Try it — In the entries that follow, the lines from the one with "triclinic In2P2S2Se3Te3 (space" through the one with "orthorhombic BaMg2O3 (space" are the ones to write out, exactly and with both ends included. Nothing else should appear.

(Saved data entries)
┄┄┄┄┄┄┄┄┄┄

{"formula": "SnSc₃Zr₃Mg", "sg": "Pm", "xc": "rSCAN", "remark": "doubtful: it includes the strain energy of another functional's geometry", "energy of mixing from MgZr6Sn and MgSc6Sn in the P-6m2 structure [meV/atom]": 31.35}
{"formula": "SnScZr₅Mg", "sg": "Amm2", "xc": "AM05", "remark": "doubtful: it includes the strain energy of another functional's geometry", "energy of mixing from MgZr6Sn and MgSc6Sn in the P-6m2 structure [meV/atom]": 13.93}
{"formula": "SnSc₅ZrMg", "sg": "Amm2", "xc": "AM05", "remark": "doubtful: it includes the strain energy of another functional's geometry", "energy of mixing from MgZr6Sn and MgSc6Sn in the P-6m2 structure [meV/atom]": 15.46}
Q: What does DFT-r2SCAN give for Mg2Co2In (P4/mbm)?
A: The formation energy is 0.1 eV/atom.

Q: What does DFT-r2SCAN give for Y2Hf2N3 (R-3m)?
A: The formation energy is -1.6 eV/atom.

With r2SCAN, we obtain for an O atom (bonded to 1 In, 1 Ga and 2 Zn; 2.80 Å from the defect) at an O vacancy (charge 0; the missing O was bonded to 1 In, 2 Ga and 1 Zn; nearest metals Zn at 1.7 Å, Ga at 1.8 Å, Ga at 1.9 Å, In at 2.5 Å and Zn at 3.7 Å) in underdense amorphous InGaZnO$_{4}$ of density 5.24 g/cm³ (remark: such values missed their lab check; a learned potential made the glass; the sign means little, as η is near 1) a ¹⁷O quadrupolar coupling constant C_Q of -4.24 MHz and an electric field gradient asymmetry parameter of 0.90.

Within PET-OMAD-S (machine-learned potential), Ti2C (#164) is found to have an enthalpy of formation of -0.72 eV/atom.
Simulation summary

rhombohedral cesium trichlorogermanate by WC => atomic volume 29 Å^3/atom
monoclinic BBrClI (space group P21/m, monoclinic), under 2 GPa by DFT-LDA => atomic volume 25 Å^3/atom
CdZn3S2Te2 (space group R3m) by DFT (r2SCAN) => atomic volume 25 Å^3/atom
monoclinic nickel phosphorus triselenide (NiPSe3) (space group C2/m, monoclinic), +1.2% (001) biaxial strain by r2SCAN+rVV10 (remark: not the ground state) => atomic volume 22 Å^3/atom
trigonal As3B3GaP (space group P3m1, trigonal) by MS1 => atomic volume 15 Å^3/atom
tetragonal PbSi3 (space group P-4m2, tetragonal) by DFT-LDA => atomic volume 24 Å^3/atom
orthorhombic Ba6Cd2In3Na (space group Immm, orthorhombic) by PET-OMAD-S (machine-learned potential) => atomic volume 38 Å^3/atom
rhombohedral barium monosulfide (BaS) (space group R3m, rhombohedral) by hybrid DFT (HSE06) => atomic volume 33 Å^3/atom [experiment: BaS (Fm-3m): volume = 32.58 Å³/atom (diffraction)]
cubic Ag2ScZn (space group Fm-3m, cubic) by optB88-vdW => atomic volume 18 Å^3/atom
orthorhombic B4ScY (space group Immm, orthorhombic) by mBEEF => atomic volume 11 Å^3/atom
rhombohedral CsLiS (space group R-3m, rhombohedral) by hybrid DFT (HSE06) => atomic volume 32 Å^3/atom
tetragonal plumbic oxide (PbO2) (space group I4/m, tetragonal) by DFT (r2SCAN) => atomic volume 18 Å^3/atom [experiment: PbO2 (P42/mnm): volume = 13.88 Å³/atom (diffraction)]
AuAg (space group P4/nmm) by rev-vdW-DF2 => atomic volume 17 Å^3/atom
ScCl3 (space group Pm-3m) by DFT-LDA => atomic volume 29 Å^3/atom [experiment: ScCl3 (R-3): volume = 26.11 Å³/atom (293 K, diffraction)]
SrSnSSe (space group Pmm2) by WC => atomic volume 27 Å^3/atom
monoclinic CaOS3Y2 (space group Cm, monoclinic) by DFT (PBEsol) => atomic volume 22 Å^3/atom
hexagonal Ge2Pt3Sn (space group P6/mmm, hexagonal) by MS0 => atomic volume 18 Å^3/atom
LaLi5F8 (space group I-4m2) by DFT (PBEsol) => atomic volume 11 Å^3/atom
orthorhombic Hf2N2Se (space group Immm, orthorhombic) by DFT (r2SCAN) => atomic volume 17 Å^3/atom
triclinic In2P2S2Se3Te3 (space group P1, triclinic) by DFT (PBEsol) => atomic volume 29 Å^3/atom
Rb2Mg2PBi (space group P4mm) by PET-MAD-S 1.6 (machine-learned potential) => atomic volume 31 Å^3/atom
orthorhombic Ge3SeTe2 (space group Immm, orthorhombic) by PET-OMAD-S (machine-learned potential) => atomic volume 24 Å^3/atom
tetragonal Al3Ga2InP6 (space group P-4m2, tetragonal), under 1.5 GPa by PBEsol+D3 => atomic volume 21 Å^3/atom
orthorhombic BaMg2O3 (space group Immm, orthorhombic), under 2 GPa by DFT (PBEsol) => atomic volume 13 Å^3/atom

┄┄┄┄┄┄┄┄┄┄

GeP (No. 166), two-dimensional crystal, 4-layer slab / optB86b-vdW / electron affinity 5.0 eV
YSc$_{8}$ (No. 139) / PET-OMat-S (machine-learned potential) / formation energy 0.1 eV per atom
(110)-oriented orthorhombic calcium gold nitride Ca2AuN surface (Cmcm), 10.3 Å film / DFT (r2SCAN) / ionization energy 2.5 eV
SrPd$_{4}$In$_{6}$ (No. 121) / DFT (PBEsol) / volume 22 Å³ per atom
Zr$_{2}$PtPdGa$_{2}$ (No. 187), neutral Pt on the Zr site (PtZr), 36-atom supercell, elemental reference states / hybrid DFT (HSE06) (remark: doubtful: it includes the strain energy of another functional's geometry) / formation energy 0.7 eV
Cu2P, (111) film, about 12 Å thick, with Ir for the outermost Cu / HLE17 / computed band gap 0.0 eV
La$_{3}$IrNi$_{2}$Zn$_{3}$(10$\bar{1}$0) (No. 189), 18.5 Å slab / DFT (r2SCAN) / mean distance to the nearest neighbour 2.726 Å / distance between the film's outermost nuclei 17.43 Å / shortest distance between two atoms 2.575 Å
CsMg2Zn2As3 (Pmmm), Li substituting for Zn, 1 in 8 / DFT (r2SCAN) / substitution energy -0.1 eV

┄┄┄┄┄┄┄┄┄┄

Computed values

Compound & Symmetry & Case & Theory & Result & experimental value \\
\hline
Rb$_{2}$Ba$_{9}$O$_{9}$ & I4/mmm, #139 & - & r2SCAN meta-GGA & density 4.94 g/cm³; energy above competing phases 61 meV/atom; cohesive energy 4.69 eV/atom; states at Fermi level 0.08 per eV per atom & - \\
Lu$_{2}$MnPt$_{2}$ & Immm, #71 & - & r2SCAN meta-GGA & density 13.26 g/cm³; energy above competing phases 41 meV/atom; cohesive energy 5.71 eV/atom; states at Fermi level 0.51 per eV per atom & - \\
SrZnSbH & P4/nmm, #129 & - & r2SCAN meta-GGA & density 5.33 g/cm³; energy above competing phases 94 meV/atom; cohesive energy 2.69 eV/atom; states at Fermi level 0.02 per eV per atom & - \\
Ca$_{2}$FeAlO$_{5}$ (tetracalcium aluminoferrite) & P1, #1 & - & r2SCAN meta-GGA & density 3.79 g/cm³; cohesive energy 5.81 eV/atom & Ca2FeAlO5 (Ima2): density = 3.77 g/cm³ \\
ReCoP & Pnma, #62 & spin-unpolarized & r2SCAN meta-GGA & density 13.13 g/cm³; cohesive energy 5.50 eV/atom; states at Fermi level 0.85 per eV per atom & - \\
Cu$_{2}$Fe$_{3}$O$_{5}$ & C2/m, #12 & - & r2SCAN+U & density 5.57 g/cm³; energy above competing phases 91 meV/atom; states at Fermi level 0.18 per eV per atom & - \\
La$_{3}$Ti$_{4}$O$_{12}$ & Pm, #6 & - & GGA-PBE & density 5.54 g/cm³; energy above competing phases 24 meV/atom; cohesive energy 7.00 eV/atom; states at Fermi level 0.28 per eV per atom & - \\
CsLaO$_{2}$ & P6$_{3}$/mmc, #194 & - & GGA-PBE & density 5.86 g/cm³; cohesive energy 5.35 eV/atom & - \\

┄┄┄┄┄┄┄┄┄┄

Reply to the exercise —
triclinic In2P2S2Se3Te3 (space group P1, triclinic) by DFT (PBEsol) => atomic volume 29 Å^3/atom
Rb2Mg2PBi (space group P4mm) by PET-MAD-S 1.6 (machine-learned potential) => atomic volume 31 Å^3/atom
orthorhombic Ge3SeTe2 (space group Immm, orthorhombic) by PET-OMAD-S (machine-learned potential) => atomic volume 24 Å^3/atom
tetragonal Al3Ga2InP6 (space group P-4m2, tetragonal), under 1.5 GPa by PBEsol+D3 => atomic volume 21 Å^3/atom
orthorhombic BaMg2O3 (space group Immm, orthorhombic), under 2 GPa by DFT (PBEsol) => atomic volume 13 Å^3/atom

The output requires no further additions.